Monday, Mar. 14, 1927

" Brutal Facts''

As it must to all wives, a measure of disillusionment came, last week, to Mrs. Stanley Baldwin, wife of the British Prime Minister. Her husband's rise to head the State may well have seemed to her, pious, devoted, the visible workings of the Higher Power. Tenderhearted, she learned, last week, that some 62 miners had been entombed during the night at Cwm/- Wales, by a mine explosion. Soon Mr. and Mrs. Stanley Baldwin were speeding to Cwm by motor. If the State could further the entrapped miners' rescue in any way, the presence of Premier Baldwin guaranteed every effort. As the Premier's limousine entered Cwm, a score of Salvation Army workers were grouped about the fatal pithead singing, "O God, Our Help In Ages Past.

" The local Government inspector, J. M. Carey, approached, hat in hand, spoke in low voice to the Premier. The mine was full of poisonous gasses. Rescue work, even in gas masks, was too dangerous. The inspector had ordered that no one should go down in the mine until the fumes of explosion should be pumped away by the electric ventilators. Any other course was madness, said Inspector Carey, but the wives and families of the entrapped men were getting restless. He could not conscientiously advise the Premier to remain with his wife in that vicinity. . . .

Conscious of their good intentions the Baldwins stayed, went among the stricken families. To one Mr. Button, two of whose miner sons were killed by the explosion, Premier Baldwin said: "I have come to see you as man to man--not as Prime Minister. I feel very sorry for you in your great loss." Meantime Mrs. Baldwin held Mrs. Button's hand, urged Mrs. Button from the fervor of her own faith to seek consolation in prayer. . . .

As the Baldwins returned to their limousine a group of miners and their wives collected in half-hearted fashion. A woman, the wife of a miner still trapped in the mine, pointed to the Baldwins and suddenly shrieked: "Murderers! Murderers!! You won't let them rescue my Tom . . . you--you rich beasts!"

Affrighted, Mrs. Baldwin clung to the Premier's arm. Imperturable, he looked at the crowd with level eyes, silently sucked at and puffed his famed pipe.

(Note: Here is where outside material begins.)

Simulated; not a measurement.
{"formula": "Sr5Ti2N6", "space_group": "C2/c", "property": "point defect", "of": {"defect": "Ti vacancy"}, "method": {"name": "HSE06 supercell at one k-point, with the atoms held where r²SCAN left them after a search in PBEsol, and corrected for its size", "program": "VASP 6.6.1, with our DFT code for the band gap and the permittivities, and pydefect 0.10.1 for the correction"}, "notes": ["Charges from +4 to −4 were calculated, in a supercell of 78 atoms whose images lie 10.6 Å apart. There, at one mean-value k-point, away from Γ, VASP relaxed 65 defect structures with PBEsol, and then, with r²SCAN, the best at each charge that the defect held. A relaxation stops, often at its first step in the second functional, once it is predicted to gain under 4 meV more in the first or 8 meV in the second, and that gain is counted. One that runs out of steps may have up to 50 meV left. The size correction (after Kumagai and Oba) uses a static permittivity of 15.0 to 19.2 by axis.", "Only the nearest neighbours are listed, so longer bonds may be left out.", "The remaining notes are on the crystal's structure and ground state.", "The gap in r²SCAN is typically 20 to 30% too narrow, by our tests."], "caution": "Some of these results are doubtful; see the notes after them.", "values": {"host_band_gap_eV": 2.59, "stable_charges": null, "transition_levels": [{"charges": "+2/+1", "above_valence_band_eV": 1.61, "below_conduction_band_eV": 0.98}, {"charges": "+1/-1", "above_valence_band_eV": null, "below_conduction_band_eV": null}, {"charges": "-1/-2", "above_valence_band_eV": 2.3, "below_conduction_band_eV": 0.29}, {"charges": "-2/-4", "above_valence_band_eV": 2.47, "below_conduction_band_eV": 0.12}]}, "structure": {"cell": {"a": 10.581, "b": 6.826, "c": 13.593, "beta": 101.83}, "sites": [["Sr", "4e", 0, 0.1426, 0.25], ["Sr", "8f", 0.0402, 0.2371, 0.0012], ["Sr", "8f", 0.1559, 0.3812, 0.7213], ["Ti", "8f", 0.224, 0.3905, 0.4285], ["N", "8f", 0.0555, 0.4847, 0.3761], ["N", "8f", 0.1479, 0.0261, 0.6444], ["N", "8f", 0.2121, 0.1044, 0.4266]], "relaxed_in": "r²SCAN", "starting_structure": "a calculated one from the Materials Project"}, "ground_state": {"method": "r²SCAN", "program": "our DFT code", "energy_above_hull_meV_per_atom": 35, "magnetic_order": "none"}, "notes_on_the_results": {"notes": ["VASP then ran HSE06 on eight of the defect's structures and on the perfect cell, with the atoms held. Those are the states that were stable in r²SCAN or might become so, and the hybrid hasn't tested any other charge. The valence-band top is the perfect cell's highest level, moved by r²SCAN's step from its k-point to the true top, and the gap of 2.6 eV is HSE06's by our DFT code.", "At a charge of 0 it was run only without spin, between two states that have spin. So a lower state there may have been missed, and the level that skips it isn't settled.", "As the Fermi level rises through the gap, the defect's charge seems to go from +2 to +1, then −1, then −2, then −4. (+2/+1) lies 1.61 eV above the valence-band top and 0.98 eV below the conduction-band bottom. (+1/−1) isn't settled, and came out 1.72 eV above the valence-band top and 0.87 eV below the conduction-band bottom. It takes more than one electron at once (negative U), and there the charge 0 lies 0.14 eV higher. (−1/−2) lies 2.30 eV above the valence-band top and 0.29 eV below the conduction-band bottom. (−2/−4) lies 2.47 eV above the valence-band top and 0.12 eV below the conduction-band bottom. It takes more than one electron at once (negative U), and there the charge −3 lies 0.60 eV higher.", "Counting from the valence-band top, the study from r²SCAN's energies, in the same gap, has (+2/−1) at 1.55 eV; (−1/−2) at 2.25 eV; (−2/−4) at 2.39 eV.", "At a charge of −4, its 4 nearest N (at first 1.89 to 1.96 Å away) move by 0.3 to 0.8 Å outwards. At a charge of −2, one N atom nearby moves 1.9 Å, into the empty site, and then has 1 N at 1.39 Å, while one other N atom moves 1.1 Å away from the site. At a charge of −1, with one unpaired electron and 80% of the atoms' spin on two N, one N atom nearby moves 2.0 Å, into the empty site, and then has 1 N at 1.32 Å, while one other N atom moves 1.0 Å away from the site. At a charge of +1, with one unpaired electron and 44% of the atoms' spin on three Sr, one N atom nearby moves 2.1 Å, into the empty site, and then has 2 N at 1.32 to 1.35 Å. At a charge of +2, one N atom nearby moves 1.9 Å, into the empty site, and then has 2 N at 1.33 Å, while 2 other N atoms move 1.0 to 1.1 Å.", "At a charge of 0, HSE06 leaves a force of 1.4 eV/Å, net of any in the perfect cell, on an atom of a localised state that misses being stable by 0.14 eV, so that state might gain up to some tenths of an eV by relaxing.", "At a charge of −2 or above, the vacancy's holes can bond the anions around it in many ways. So further starting structures brought those anions together, or moved one towards the empty site. The most promising new structures, if any, were also relaxed in r²SCAN, and count where it finds them clearly lower. A still lower one isn't ruled out. That near the conduction-band bottom, and at so high a charge, (−1/−2) and (−2/−4) may not lie in the gap at all, given the error of the correction for the cell's size.", "HSE06 often makes so wide a gap too narrow, by a few tenths of an eV or, in the widest, by over 2 eV, so levels may lie further from one edge or both than is given, and one just inside the true gap may be missed.", "The remaining notes are on the crystal's structure and ground state.", "The crystal lies 35 meV per atom above another structure of this formula, one built by analogy with a form of Ba₅Ti₂N₆, in space group P-1."], "on_the_method": {"known_error": "This sort of defect wasn't checked systematically, but donors' levels deeper than 0.1 eV were 0.3 eV from measured ones on average, and anion vacancies' 0.5 eV."}}, "run_times": {"this_property": ["Our DFT code, r²SCAN single point (26 atoms, 24 k-points): 22 s on 4 vCPUs (Intel Xeon).", "Our DFT code, HSE06 single point with band energies (26 atoms, 30 k-points, bands at 1 k-point): 3.3 min on 32 vCPUs (Intel Xeon).", "Our DFT code, r²SCAN single point with band energies (26 atoms, 42 k-points, bands at 4 k-points): 16 s on 16 vCPUs (Intel Xeon).", "Our DFT code, r²SCAN DFPT Γ-point phonons, permittivity and Born charges with their ground state (26 atoms, 32 k-points, further k-points of its own for the field's response): 3.8 min on 16 vCPUs (Intel Xeon).", "pydefect, finite-size charge corrections, 70 runs: 2 to 4 s each on 4 vCPUs, summing to 2.9 min.", "Its runs, timed or not, include those on the perfect crystal, and the semilocal search for the defect's structures."]}}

"Traitor! What about the eight hours law?" cried a burly miner. All knew that Premier Baldwin had sponsored and seen through the Commons a bill extending the one-time seven-hour miners' day to eight hours (TIME, July 12).

"What about our men dying now in the mine? Why don't you put on a gas mask and go down the pit, Baldwin? Coward! Traitor! Rush him! Down him and his psalm-singing wife!"

Mrs. Baldwin screamed. Was her conviction shattered then, perhaps --her belief in Mr. Baldwin as an agent of the Higher Power? She paled. Then Mr. Baldwin took his pipe out of his mouth, nodded to his chauffeur. The starter buzzed, the engine roared. At a blast from the limousine's powerful siren horn the crowd wavered. "Come on! Down them!!" shouted some voices; but the limousine broke through as one young miner shouted "Back to your hogs, Baldwin!* You're lucky to get away!"

Returned home, No. 10 Downing Street, London, Mrs. Baldwin was overheard by a newsgatherer to say to her daughter Betty, as she entered the door: "It was terrible! Terrible! But your father said to me at the time: 'Don't worry, we must expect little rubs like this once in a while.'"

At Cwm, Sir Frederick Mills, Chairman of the Ebbw Vale Steel, Iron & Coal Co. Ltd., issued a final dire statement: "Nineteen bodies have been recovered. The gas has been pumped out and rescue work is going on; but I can see no hope that the 32 men still trapped underground remain alive."

In the House of Commons fiery Laborite J. J. Jones cried: "The miners at Cwm received Baldwin in the proper spirit!"

"Order! Order!" cried Conservatives.

"I say, and I will repeat," shouted Mr. Jones, "that all the crocodile tears shed over this disaster by the Government are sheer hypocrisy. . . . The visit of the Prime Minister with a tearful sop to men on whom the Government has imposed the eight-hour day was sheer effrontery!"

Soon Ben Tillett, a more moderate M. P., spoke for the Labor party: "We deeply regret the demonstration against the Prime Minister at Cwm. . . . Nothing but the stark tragedy of death could have brought forward in Mr. Baldwin's presence the brutal facts of class war. . . . However much this outburst of personal resentment must be deplored, the miners righteously resent the callowness and oppression they have suffered and are suffering."

/-tPronunciation: "Koom."

*On his Worcestershire estate the Premier has developed a special breed of hog in which he takes pride.